* [Document excerpt]
▬▬▬

Despite the discovery, Trezor Safe 7 users’ funds remain safe and no action is required from device owners. The vulnerability affects only one of the three physical security layers present in the device, confirming the effectiveness of the layered architecture adopted by Trezor.

Details of the vulnerability: a sophisticated and impractical attack

The context of the discovery

After the launch of the first TROPIC01 chip in mid-2025, Tropic Square involved the Ledger Donjon security team to subject the chip to an independent evaluation. In January 2026, Ledger Donjon informed Tropic Square that it had successfully carried out a Laser Fault Injection attack under highly specific laboratory conditions, managing to bypass the firmware signature verification.

Based on this discovery, Tropic Square’s engineering team identified an additional complex method to exploit the vulnerability, which allows the extraction of another secret related to the PIN functions of the TROPIC01 chip. All partners, including Trezor, were informed and the vulnerability was made public in a coordinated manner.

▬▬▬

* [What you are asked to do] Decide whether each of these statements agrees with the document excerpt on the TROPIC01 chip vulnerability, answering yes or no and quoting the deciding words exactly: (a) Owners of the Trezor Safe 7 must take action because of the discovery. (b) The vulnerability affects a single one of the device's three physical security layers. (c) Ledger Donjon told Tropic Square about its successful attack in January 2026.

* [Data excerpts]
▬▬▬

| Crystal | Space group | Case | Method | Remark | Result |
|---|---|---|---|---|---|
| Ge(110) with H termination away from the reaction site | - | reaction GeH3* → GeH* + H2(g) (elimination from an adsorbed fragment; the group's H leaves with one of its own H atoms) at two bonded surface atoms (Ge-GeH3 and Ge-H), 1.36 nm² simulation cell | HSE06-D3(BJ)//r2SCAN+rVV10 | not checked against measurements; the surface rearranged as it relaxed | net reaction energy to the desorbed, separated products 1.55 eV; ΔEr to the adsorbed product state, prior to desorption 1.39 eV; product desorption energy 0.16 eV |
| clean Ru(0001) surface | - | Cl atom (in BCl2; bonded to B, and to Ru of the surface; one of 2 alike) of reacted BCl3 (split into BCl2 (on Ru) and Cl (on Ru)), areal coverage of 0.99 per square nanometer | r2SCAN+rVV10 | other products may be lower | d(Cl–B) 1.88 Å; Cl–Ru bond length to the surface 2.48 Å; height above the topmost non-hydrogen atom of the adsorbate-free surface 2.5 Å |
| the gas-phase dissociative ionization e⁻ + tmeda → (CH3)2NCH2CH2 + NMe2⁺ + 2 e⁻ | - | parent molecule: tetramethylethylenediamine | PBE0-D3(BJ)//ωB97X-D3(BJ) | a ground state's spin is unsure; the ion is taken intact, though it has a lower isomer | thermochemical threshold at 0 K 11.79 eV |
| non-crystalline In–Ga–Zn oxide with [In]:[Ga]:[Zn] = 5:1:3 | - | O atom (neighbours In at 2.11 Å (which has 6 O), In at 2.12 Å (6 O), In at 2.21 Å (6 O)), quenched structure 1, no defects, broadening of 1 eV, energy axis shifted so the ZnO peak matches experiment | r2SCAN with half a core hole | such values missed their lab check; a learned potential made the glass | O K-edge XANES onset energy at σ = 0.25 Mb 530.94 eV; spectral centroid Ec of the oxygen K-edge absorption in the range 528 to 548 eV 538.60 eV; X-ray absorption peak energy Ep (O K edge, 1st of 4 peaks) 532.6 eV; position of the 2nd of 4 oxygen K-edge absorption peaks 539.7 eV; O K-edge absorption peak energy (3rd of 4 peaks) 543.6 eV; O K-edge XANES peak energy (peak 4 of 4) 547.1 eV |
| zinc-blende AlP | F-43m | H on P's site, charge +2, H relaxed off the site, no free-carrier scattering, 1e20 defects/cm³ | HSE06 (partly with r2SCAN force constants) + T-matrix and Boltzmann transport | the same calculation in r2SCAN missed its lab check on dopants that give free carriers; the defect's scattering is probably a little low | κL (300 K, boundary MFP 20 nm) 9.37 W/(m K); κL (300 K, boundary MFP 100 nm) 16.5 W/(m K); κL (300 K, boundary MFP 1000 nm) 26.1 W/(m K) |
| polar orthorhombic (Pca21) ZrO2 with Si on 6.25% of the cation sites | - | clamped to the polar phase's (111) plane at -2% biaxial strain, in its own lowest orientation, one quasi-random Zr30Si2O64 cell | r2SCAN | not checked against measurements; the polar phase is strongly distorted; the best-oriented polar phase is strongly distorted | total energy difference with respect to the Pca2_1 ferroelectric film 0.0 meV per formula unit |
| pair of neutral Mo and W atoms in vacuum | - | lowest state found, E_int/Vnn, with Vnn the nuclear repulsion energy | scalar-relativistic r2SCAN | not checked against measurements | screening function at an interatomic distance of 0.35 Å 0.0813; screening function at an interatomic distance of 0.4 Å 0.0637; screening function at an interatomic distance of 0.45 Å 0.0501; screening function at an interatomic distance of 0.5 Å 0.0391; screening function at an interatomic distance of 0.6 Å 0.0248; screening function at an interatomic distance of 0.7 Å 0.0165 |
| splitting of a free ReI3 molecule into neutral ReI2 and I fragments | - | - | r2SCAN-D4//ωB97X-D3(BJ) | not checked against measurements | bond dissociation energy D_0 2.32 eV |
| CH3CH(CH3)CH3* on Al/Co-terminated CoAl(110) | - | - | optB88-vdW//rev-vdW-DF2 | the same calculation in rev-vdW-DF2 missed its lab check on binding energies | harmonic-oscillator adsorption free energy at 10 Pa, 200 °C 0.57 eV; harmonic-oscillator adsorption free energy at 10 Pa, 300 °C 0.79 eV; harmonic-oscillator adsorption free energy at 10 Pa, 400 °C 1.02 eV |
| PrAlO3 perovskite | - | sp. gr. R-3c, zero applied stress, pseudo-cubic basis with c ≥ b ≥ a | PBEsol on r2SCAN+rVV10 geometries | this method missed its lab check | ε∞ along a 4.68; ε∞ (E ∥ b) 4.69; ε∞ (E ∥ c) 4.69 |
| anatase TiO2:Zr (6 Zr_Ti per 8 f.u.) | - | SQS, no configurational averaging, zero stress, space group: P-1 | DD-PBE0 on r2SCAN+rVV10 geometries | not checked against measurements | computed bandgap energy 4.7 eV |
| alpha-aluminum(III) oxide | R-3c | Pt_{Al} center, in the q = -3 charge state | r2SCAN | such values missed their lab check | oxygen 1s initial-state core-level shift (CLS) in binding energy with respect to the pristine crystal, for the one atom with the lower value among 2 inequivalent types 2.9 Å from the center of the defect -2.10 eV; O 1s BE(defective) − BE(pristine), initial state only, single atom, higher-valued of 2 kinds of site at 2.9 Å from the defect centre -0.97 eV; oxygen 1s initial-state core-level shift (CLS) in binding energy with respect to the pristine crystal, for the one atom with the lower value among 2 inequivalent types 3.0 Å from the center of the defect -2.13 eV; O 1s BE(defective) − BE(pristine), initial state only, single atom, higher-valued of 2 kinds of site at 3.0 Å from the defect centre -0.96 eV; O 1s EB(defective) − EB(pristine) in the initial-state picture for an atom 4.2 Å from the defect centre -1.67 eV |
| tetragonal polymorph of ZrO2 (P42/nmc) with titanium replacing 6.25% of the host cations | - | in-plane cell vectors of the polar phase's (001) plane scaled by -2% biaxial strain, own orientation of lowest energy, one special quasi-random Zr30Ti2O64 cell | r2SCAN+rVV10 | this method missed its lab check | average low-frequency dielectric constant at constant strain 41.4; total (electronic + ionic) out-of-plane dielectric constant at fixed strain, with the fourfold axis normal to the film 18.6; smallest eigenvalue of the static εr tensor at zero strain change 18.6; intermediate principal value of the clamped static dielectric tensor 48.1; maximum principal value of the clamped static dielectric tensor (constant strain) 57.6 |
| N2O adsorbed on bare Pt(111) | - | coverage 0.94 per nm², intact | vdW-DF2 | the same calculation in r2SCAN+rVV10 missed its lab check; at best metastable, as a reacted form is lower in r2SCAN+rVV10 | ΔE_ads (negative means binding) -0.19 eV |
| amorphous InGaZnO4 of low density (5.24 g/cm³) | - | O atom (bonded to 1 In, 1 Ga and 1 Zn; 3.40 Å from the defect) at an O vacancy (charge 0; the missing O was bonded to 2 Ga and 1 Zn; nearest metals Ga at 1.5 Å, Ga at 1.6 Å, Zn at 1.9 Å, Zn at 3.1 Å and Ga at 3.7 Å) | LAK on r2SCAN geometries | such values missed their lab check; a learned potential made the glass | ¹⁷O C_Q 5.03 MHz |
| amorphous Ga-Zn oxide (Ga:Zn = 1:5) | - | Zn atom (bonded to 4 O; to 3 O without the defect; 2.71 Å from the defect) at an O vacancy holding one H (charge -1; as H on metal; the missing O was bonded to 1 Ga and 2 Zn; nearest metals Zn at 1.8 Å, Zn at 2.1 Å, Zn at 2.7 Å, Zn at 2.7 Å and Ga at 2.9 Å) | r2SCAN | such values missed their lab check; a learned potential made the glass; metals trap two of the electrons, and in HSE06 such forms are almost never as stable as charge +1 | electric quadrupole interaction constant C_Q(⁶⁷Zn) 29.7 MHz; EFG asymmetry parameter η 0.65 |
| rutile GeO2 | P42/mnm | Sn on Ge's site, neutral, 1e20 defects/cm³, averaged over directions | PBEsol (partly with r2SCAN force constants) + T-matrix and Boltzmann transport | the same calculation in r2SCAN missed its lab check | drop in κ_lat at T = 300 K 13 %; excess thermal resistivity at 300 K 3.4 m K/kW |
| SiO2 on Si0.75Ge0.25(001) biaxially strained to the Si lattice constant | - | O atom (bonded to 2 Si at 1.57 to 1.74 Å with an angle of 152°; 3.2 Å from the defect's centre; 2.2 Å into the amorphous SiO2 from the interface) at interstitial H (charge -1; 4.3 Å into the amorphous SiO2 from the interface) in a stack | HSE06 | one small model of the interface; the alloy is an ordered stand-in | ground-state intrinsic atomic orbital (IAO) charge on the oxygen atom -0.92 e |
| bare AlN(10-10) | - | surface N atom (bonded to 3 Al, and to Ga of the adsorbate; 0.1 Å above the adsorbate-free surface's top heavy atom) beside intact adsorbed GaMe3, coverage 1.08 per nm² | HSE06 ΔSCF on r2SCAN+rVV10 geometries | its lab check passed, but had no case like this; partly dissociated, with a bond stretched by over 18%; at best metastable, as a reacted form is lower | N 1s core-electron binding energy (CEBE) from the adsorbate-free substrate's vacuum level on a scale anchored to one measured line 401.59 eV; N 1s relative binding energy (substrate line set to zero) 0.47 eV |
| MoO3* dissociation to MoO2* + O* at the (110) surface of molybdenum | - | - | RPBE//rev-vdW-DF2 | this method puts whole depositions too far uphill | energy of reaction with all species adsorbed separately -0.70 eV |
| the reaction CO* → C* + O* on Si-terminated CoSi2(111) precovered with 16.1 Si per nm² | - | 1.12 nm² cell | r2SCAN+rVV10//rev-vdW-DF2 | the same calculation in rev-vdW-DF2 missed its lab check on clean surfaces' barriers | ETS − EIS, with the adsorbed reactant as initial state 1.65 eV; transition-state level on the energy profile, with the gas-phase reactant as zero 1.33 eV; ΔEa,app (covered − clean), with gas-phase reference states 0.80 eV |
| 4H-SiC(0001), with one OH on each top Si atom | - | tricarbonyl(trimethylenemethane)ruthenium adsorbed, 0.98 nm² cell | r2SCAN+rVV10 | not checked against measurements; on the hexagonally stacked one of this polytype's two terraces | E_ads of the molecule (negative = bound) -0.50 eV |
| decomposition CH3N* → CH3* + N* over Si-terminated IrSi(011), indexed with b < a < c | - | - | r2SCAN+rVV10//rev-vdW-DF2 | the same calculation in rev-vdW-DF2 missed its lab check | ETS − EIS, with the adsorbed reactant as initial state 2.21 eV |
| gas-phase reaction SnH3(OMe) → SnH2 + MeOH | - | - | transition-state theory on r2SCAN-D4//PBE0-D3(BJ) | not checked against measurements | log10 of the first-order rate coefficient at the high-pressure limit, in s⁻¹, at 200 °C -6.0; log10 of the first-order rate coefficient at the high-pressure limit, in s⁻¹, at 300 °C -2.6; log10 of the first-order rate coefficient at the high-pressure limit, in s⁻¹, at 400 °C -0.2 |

▬▬▬

* [Answer to this problem]
(a) No: "no action is required from device owners"
(b) Yes: "affects only one of the three physical security layers present in the device"
(c) Yes: "In January 2026, Ledger Donjon informed Tropic Square that it had successfully carried out a Laser Fault Injection attack"